Code Like A Champion

Deedle is a fantastic data frame library available in both C# and F#, but I don’t know if it’s earned the exposure it deserves. One explanation for that is machine learning in .NET has never been terribly well supported, but as I’ve investigated that further, there are some key libraries that make it not just possible, but a great experience.

So what is a data frame? Picture this situation. You have a CSV file where each row is a different observation. Each attribute within the row corresponds to an attribute. For explanation purposes, we’ll use the Wine classification dataset available from the UCI machine learning repository.

In typical .NET usage, you might simply make a custom type (WineCultivar or some such) and then use a StreamReader to read lines from the file, spilt it, and then generate instances of your class. Net result: IEnumerable ready for your use. However, machine learning tasks require a fair amount of data manipulation and pre-processing to prep the data for learning. For example: you may need to centralize or standardize continuous data; you may need to explode categorical attributes into binary ones; you may need to impute missing values. That becomes a rather difficult process now as WineCultivar doesn't support that. We likely end up using a lot of anonymous types or dictionaries to handle the various transforms and while that can work, it's ugly. Too, suppose we want to operate on data at the column level (such as center all values in the row by subtracting the mean and dividing by the standard deviation)? There's no particularly clean way to do that. Enter data frames!

Data Frames

Data frames exist in a lot of different languages. Python has the awesome Pandas library and R gets maximum leverage out of them. Imagine we have a way to view our data in a tabular fashion (rows and columns), but that allows each column to be heterogeneous. In other words, we may want some columns to be text and some to be integers and some to be floating-point. In a multi-dimensional array, we could only achieve that by declaring it of type object[,] and that’s so general as to be useless. Deedle, at a high level, gives us that power and flexibility to slice, index, group, and select data in a row-wise or column-wise fashion and it keeps track of type conversions in a much cleaner way.

Loading a Data Frame

Terminology is important in Deedle. The documents are excellent, but my goal is to make them even easier. First, both columns and rows have keys. In the default usage, the row keys will be integers (auto-incrementing ones technically) and columns are strings. Here’s how we can construct a Frame<int, string> by reading in the wine.data CSV file.

════════════════════

AIM OF THE EXERCISE:
According to the passage on Deedle data frames, what type are the row keys in the default usage?

DATA SEGMENT:
════════════════════

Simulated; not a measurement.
{"formula": "Sr2BiTaO6", "space_group": "P4mm", "property": "relaxed structure and formation energy", "method": {"name": "r²SCAN", "program": "dft", "known_error": "On oxides and halides in our tests, it missed measured formation enthalpies by 0.07 eV per atom and volumes by 1% on average. Its competing phases and elements may have used any of our builds. Put on one zero, their energies agreed within 0.13 meV per atom in nine of ten, but about one magnetic run in fifty ended in another state."}, "notes": ["A learned potential took the relaxation's first steps, and DFT finished it. No distortion of lower symmetry was looked for, except any that an order of spins or orbitals brings, so the crystal may be unstable against one.", "The values with spin–orbit coupling rest on a further run, with no atom moved. All the others leave it out. In our tests on four compounds of Pb, formation energies lay 0.12 eV per atom below measured enthalpies on average without the coupling, and 0.03 below with it.", "The hull is built from a list of measured and predicted phases of these elements, in the same method. Most of those were relaxed by a learned potential and then loosely by DFT, which in a few left the potential's cell as it was.", "In our tests the cohesive energies of 22 transition metals missed by 0.4 eV per atom on average, and a compound carries its elements' errors in proportion.", "Without spin–orbit coupling, which lowers free atoms of Tl, Pb, Bi and Po, the cohesive energy is too high.", "A label such as O1 counts that element's sites, in the structure's order.", "The formation energy is relative to fcc Sr (ferromagnetic in r²SCAN, unlike the real metal; the moments lower that metal by about 8 meV per Sr atom), rhombohedral Bi, bcc Ta and O₂ molecules.", "Our list of phases has no other structure of this formula, so none was compared.", "With spin–orbit coupling a gap in r²SCAN is usually too narrow, so it needn't be nearer the real one than the gap without."], "structure": {"cell": {"a": 5.854, "c": 4.704}, "sites": [["Sr", "2c", 0.5, 0, 0], ["Bi", "1a", 0, 0, 0.4229], ["Ta", "1b", 0.5, 0.5, 0.4256], ["O", "1a", 0, 0, 0.8958], ["O", "1b", 0.5, 0.5, 0.8178], ["O", "4d", 0.2728, 0.2728, 0.3161]], "relaxed_in": "r²SCAN", "before_relaxation": {"source": "a calculated one from the Alexandria database", "space_group": "P4mm", "cell": {"a": 5.874, "c": 4.912}, "sites": [["Sr", "2c", 0.5, 0, 0], ["Bi", "1a", 0, 0, 0.4212], ["Ta", "1b", 0.5, 0.5, 0.414], ["O", "1a", 0, 0, 0.8657], ["O", "1b", 0.5, 0.5, 0.792], ["O", "4d", 0.2726, 0.2726, 0.2997]]}}, "values": {"formation_energy_eV_per_atom": -2.672, "energy_above_hull_meV_per_atom": 129, "cohesive_energy_eV_per_atom": 5.76, "band_gap_eV": 2.47, "gap_is_direct": false, "least_direct_gap_eV": 2.8, "density_g_per_cm3": 6.81, "volume_Å3_per_atom": 16.12, "magnetic_order": "none", "formation_energy_with_spin_orbit_eV_per_atom": -2.621, "band_gap_with_spin_orbit_eV": 1.69, "least_direct_gap_with_spin_orbit_eV": 1.8, "dimensions_of_bonding": 3, "is_polar": true, "nearest_neighbours_Å": {"Ta–O": 1.85, "Bi–O": 2.22, "Sr–O": 2.56}, "neighbours": {"Sr": "8 O (4 at 2.56, 2 at 2.97 and 2 at 3.05 Å)", "Bi": "6 O (1 at 2.22, 4 at 2.31 and 1 at 2.48 Å) [BiO₆ octahedron, uneven bonds, angles 77 to 103°]", "Ta": "5 O (1 at 1.85 and 4 at 1.95 Å) [TaO₅ square pyramid]", "O1": "2 Bi at 2.22 and 2.48 Å (180° apart) and 4 Sr at 2.97 Å", "O2": "1 Ta at 1.85 Å and 4 Sr at 3.05 Å", "O3": "1 Ta at 1.95 Å, 1 Bi at 2.31 Å and 2 Sr at 2.56 Å"}, "shortest_distances_of_other_pairs_Å": {"Sr–Bi": 3.54, "Sr–Ta": 3.55}, "lowest_mixture_of_other_formulas": [{"formula": "Sr5Ta4O15", "space_group": "P-3c1", "share_of_atoms": 0.6, "formation_energy_eV_per_atom": -3.329, "structure_is_from": "the Materials Project"}, {"formula": "Sr2Bi2O5", "space_group": "Pnma", "share_of_atoms": 0.225, "formation_energy_eV_per_atom": -2.13, "structure_is_from": "the Materials Project"}, {"formula": "SrBi2O4", "space_group": "C2/m", "share_of_atoms": 0.175, "formation_energy_eV_per_atom": -1.855, "structure_is_from": "the Materials Project"}], "energy_above_that_mixture_meV_per_atom": 129}, "notes_on_the_results": {"notes": ["Through its 8 O, Sr shares faces with 4 Sr and 2 Bi, edges with 2 Ta, and corners with 4 Sr, 2 Bi and 2 Ta. Through its 6 O, Bi shares faces with 4 Sr, and corners with 4 Sr, 2 Bi (Bi–O–Bi 180°) and 4 Ta. Through its 5 O, Ta shares edges with 4 Sr, and corners with 4 Sr and 4 Bi.", "No moments survive from a start with parallel spins.", "The band gap is indirect, from A to a point near k = (0.14, 0, 0). The least direct gap lies at Z. Here k is in the reciprocal axes of the conventional cell.", "Without spin–orbit coupling, a wide gap in r²SCAN of an oxide of Bi is typically within about 10% of the measured edge of absorption."]}, "run_times": {"relaxation_and_ground_state": ["The learned potential PET-MAD, first guess at the structure, which DFT may not use (10 atoms): 9 s on 4 vCPUs (AMD EPYC).", "r²SCAN single point, 3 runs (10 atoms): from 8 s (48 k-points) to 17 s (54 k-points, spin-polarised) on 4 vCPUs (Intel Xeon), summing to 41 s.", "r²SCAN relaxation (10 atoms, 54 k-points, 5 steps): 14 s on 4 vCPUs (Intel Xeon).", "r²SCAN single point with band energies, 3 runs (10 atoms, 54 k-points): from 9 s (bands at 7 k-points) to 18 s (bands at 60 k-points) on 4 vCPUs (Intel Xeon), summing to 37 s.", "r²SCAN+SOC single point with band energies (10 atoms, 48 k-points, bands at 13 k-points): 25 s on 4 vCPUs (Intel Xeon).", "r²SCAN+SOC single point with band energies (10 atoms, 48 k-points, with a search for the band edges over many further k-points): 9 s on 16 vCPUs (Intel Xeon).", "Together these used 11 vCPU-minutes."]}}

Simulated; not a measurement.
{"formula": "MoO2F2", "space_group": "Cmcm", "property": "dielectric response", "method": {"name": "r²SCAN perturbation theory for the field, and r²SCAN+rVV10 finite displacements for the vibrations, at 0 K", "program": "dft", "known_error": "In our tests against measurements, in r²SCAN, electronic permittivities under 5, in transition metals' compounds, were typically 10% off (4 crystals), and static ones under 20 were 4% off (85, mostly measured at room temperature)."}, "notes": ["The indices and the reflectance, at normal incidence, hold well below the gap and above the vibrations, and the polarisability is by Clausius and Mossotti's relation. A single permittivity is a mean over directions, and the single index and the reflectance follow from the mean electronic permittivity. The principal indices are listed lowest first, and the birefringence is their spread.", "Tensors have x along a and y in the plane of a and b, and a Born tensor is that of the atom at its site's listed position, with a row for each direction of the field.", "The listed frequencies are harmonic, at Γ and transverse, with each degenerate set given once. Stability away from Γ wasn't calculated.", "The remaining notes are on the crystal's structure and ground state.", "In a wide-gap oxide of Ti, V, Nb, Ta, Mo or W, the gap in r²SCAN+rVV10 is typically 0 to 15% below the measured edge of absorption, by our tests."], "values": {"static_permittivity": 6.3, "electronic_permittivity": 3.55, "ionic_permittivity": 2.75, "refractive_index": 1.88, "principal_refractive_indices": [1.704, 1.88, 2.055], "birefringence": 0.35, "reflectance_below_the_gap": 0.094, "electronic_polarisability_Å3_per_formula_unit": 6.93, "static_permittivity_tensor": [[8.29, 0, 0], [0, 6.17, 0], [0, 0, 4.45]], "electronic_permittivity_tensor": [[4.22, 0, 0], [0, 3.53, 0], [0, 0, 2.9]], "born_charges_e": [{"site": "Mo", "mean": 5.79, "tensor": [[7.2, 0, 0], [0, 5.44, 0], [0, 0, 4.71]]}, {"site": "O", "mean": -1.87, "tensor": [[-3.04, 1.95, 0], [1.51, -2.0, 0], [0, 0, -0.58]]}, {"site": "F", "mean": -1.02, "tensor": [[-0.56, 0, 0], [0, -0.73, 0.37], [0, 0.3, -1.78]]}], "infrared_active_frequencies_cm-1": [195, 199, 231, 306, 350, 363, 652, 668, 805, 904], "permittivity_that_each_adds": [0.13, 0.04, 0.31, 0.41, 0.24, 0.16, 0.32, 0.05, 0.82, 0.29], "other_optical_frequencies_cm-1": [68, 71, 82, 199, 213, 245, 248, 256, 287, 290, 318, 353, 374, 645, 733, 804, 900], "highest_polar_longitudinal_frequency_cm-1": 1018}, "structure": {"cell": {"a": 5.517, "b": 5.593, "c": 8.182}, "sites": [["Mo", "4c", 0, 0.1663, 0.25], ["O", "8g", 0.2439, 0.9768, 0.25], ["F", "8f", 0, 0.2543, 0.0318]], "relaxed_in": "r²SCAN+rVV10", "starting_structure": "a calculated one from the Alexandria database"}, "ground_state": {"method": "r²SCAN+rVV10", "program": "dft", "energy_above_hull_meV_per_atom": 0, "magnetic_order": "none"}, "notes_on_the_results": {"notes": ["Light that passes straight through the layers has indices of 1.880 and 2.055, which differ by 0.175.", "For a field straight across the layers the static permittivity is 4.45. Of the 2.75 that the ions add to the mean permittivity, 0.82 comes from the vibration at 805 cm⁻¹ (kinetic energy 87% O and 13% Mo), 0.41 from that at 306 cm⁻¹ (63% O, 22% Mo and 14% F) and 0.32 from that at 652 cm⁻¹ (75% F and 24% Mo). The lowest vibration that adds 0.1 or more is at 195 cm⁻¹ (63% F and 31% O), and adds 0.13. The polar vibrations' mean frequency, weighted by what each adds and taken over inverse squares, is 371 cm⁻¹.", "The lowest optical vibration's kinetic energy is 67% Mo, 21% O and 12% F, and the highest one's 91% O.", "The structure's symmetry forbids piezoelectricity."]}, "run_times": {"this_property": ["r²SCAN+rVV10 finite-difference Γ-point phonons with their ground state (10 atoms, 64 k-points): 20 s on 16 vCPUs (AMD EPYC).", "r²SCAN DFPT permittivity and Born charges with their ground state (10 atoms, 64 k-points, further k-points of its own for the field's response): 26 s on 4 vCPUs (AMD EPYC).", "Together these used 7.1 vCPU-minutes."]}}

════════════════════

EXERCISE SOLUTION:
Integers (technically auto-incrementing ones).